Significant Surface Heat Transfer Rate Enhancement and Scalar Transport under Secondary Instabilities of Steady Longitudinal Vorticity Elements in Boundary Layers.

Nonlinear wavy secondary instability of steady longitudinal vortices in boundary layer flow, characterized by the sinuous mode, give rise to skin friction well above the local turbulent boundary layer values$^{1}$ because the Reynolds stress contributes to fluctuation momentum flux towards the wall$^{1}$. Measurements of time-averaged surface heat transfer rates in air show a similar behavior$^{2}$. Similarity between dimensionless total streamwise velocity and dimensionless temperature is valid for the steady problem$^{3}$ for Prandtl number unity, but is hampered here by the presence of fluctuation streamwise-pressure gradient which has no counterpart in the scalar transport equation.
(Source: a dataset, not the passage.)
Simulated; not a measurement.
{"formula": "Y3Ag3Bi4", "space_group": "I-43d", "property": "refractive index and optical absorption", "method": {"name": "r²SCAN with spin–orbit coupling, by independent particles, with the shift that would give HSE06's gap without the coupling, and without excitons, local fields or phonons", "program": "dft", "known_error": "In our tests it missed 15 measured gaps of compounds of Tl, Pb or Bi by 0.4 eV on average, mostly too low, and eight refractive indices were 4% too high."}, "notes": ["Each transition is smeared by 0.1 eV, which limits how well an onset is placed.", "The remaining notes are on the crystal's structure and ground state.", "With spin–orbit coupling a gap in r²SCAN+rVV10 is usually too narrow, so it needn't be nearer the real one than the gap without."], "caution": "Some of these results are doubtful; see the notes after them.", "values": {"refractive_index_at_long_wavelengths": 5.12, "electronic_permittivity": 26.2, "refractive_index_at_589_nm": 4.44, "abbe_number": null, "onset_of_direct_absorption_at_1_per_μm_eV": 0.87, "onset_above_band_gap_eV": 0.23, "onset_of_direct_absorption_at_10_per_μm_eV": 1.08, "direct_absorption_at_589_nm_per_μm": 65, "efficiency_of_an_ideal_solar_cell_0.5_μm_thick_by_direct_absorption_percent": 17.9}, "structure": {"cell": {"a": 10.082}, "sites": [["Y", "12a", 0.375, 0, 0.25], ["Ag", "12b", 0.875, 0, 0.25], ["Bi", "16c", 0.0877, 0.0877, 0.0877]], "relaxed_in": "r²SCAN+rVV10", "starting_structure": "a calculated one from the Alexandria database"}, "ground_state": {"method": "r²SCAN+rVV10", "program": "dft", "energy_above_hull_meV_per_atom": 123, "magnetic_order": "none"}, "notes_on_the_results": {"notes": ["Every transition is moved up by 0.18 eV, which without the coupling would make the least direct gap 1.07 eV, as in HSE06. The coupling narrows r²SCAN's least direct gap by 0.27 eV, to 0.62 eV, which the shift makes 0.80 eV. It narrows r²SCAN's band gap by 0.22 eV, and the same change turns the 0.86 eV in HSE06 into 0.64 eV.", "Up to 8 eV, the mean ε₂, smoothed by 0.1 eV, has a peak of 33 at 1.6 eV.", "Light of 589 nm lies above the direct gap, so the index there is the real part of a complex one, which we haven't tested and which can change fast with the wavelength. The index doesn't rise from 656 nm to 486, where it is 4.76 and 3.83, so it has no Abbe number.", "Sunlight (AM1.5G) offers 61.1 mA/cm² above the band gap of 0.64 eV, of which a film 500 nm thick on a mirror, with no reflection at its front, absorbs 52.8 by direct transitions. With only the radiative loss of a perfect absorber with that gap, a film's efficiency would be 17.9%.", "Without the coupling, by the same functional and shift, absorption would reach 1 per μm at 1.09 eV, which is 0.23 eV above its band gap of 0.86 eV; at 589 nm the absorption would be 71 per μm and the index 4.60; a film's efficiency would be 23.3%.", "The remaining notes are on the crystal's structure and ground state.", "The ground state's band edges weren't searched for again with spin–orbit coupling, so its gap with that may be too wide.", "At its size, the gap in r²SCAN+rVV10 is typically 20 to 40% too narrow, by our tests, and can be under half the real one."]}, "run_times": {"this_property": ["r²SCAN single point, 2 runs (20 atoms): 13 s (3×3×3 k-mesh) and 21 s (5×5×5 k-mesh) on 4 vCPUs (AMD EPYC).", "r²SCAN single point with band energies, 2 runs (20 atoms, 4×4×4 k-mesh): 16 s (bands at 18 k-points) and 17 s (bands at 20 k-points) on 16 vCPUs (AMD EPYC).", "HSE06 single point with band energies (20 atoms, 3×3×3 k-mesh, bands at 5 k-points): 65 s on 16 vCPUs (AMD EPYC).", "r²SCAN+SOC single point with band energies (20 atoms, 3×3×3 k-mesh, with a search for the band edges over many further k-points): 39 s on 16 vCPUs (AMD EPYC).", "r²SCAN+SOC ground state and band symmetries (20 atoms, 4×4×4 k-mesh): 4.2 min on 16 vCPUs (AMD EPYC).", "r²SCAN+SOC single point with independent-particle optics (20 atoms, 4×4×4 k-mesh, 16×16×16 k-mesh for the optics, 546 bands): 21 min on 16 vCPUs (AMD EPYC).", "r²SCAN single point with independent-particle optics (20 atoms, 4×4×4 k-mesh, 16×16×16 k-mesh for the optics, 273 bands): 3.1 min on 16 vCPUs (AMD EPYC).", "r²SCAN single point with independent-particle optics (20 atoms, 4×4×4 k-mesh, 273 bands, k·p interpolation between the k-points): 2.6 min on 4 vCPUs (AMD EPYC).", "Together these used 8.5 vCPU-hours."]}}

Estimates for not-so-long waves relative to the local conductivity scale length show that the fluctuation streamwise pressure gradient is small, thus making similarity approximately possible. We conclude that the normal-to-wall fluctuation heat flux contributes to transport towards the wall, squashing the iso-temperature lines and increasing the temperature gradient thus make plausible a mechanism for the overshoot of surface heat transfer rate. $^{1}$ J.T.C. Liu and I.G Girgis, Abstract in ICTAM'04 Proceedings, Warsaw (2004). $^{2}$ L. Momayez, P. Dupont and H. Peerhossaini, Int. J. Heat Mass Transfer \textbf{47}, 3783 (2004). $^{3 }$J.T.C. Liu and A.S. Sabry, Proc. Royal Soc. \textbf{A432}, 1 (1991).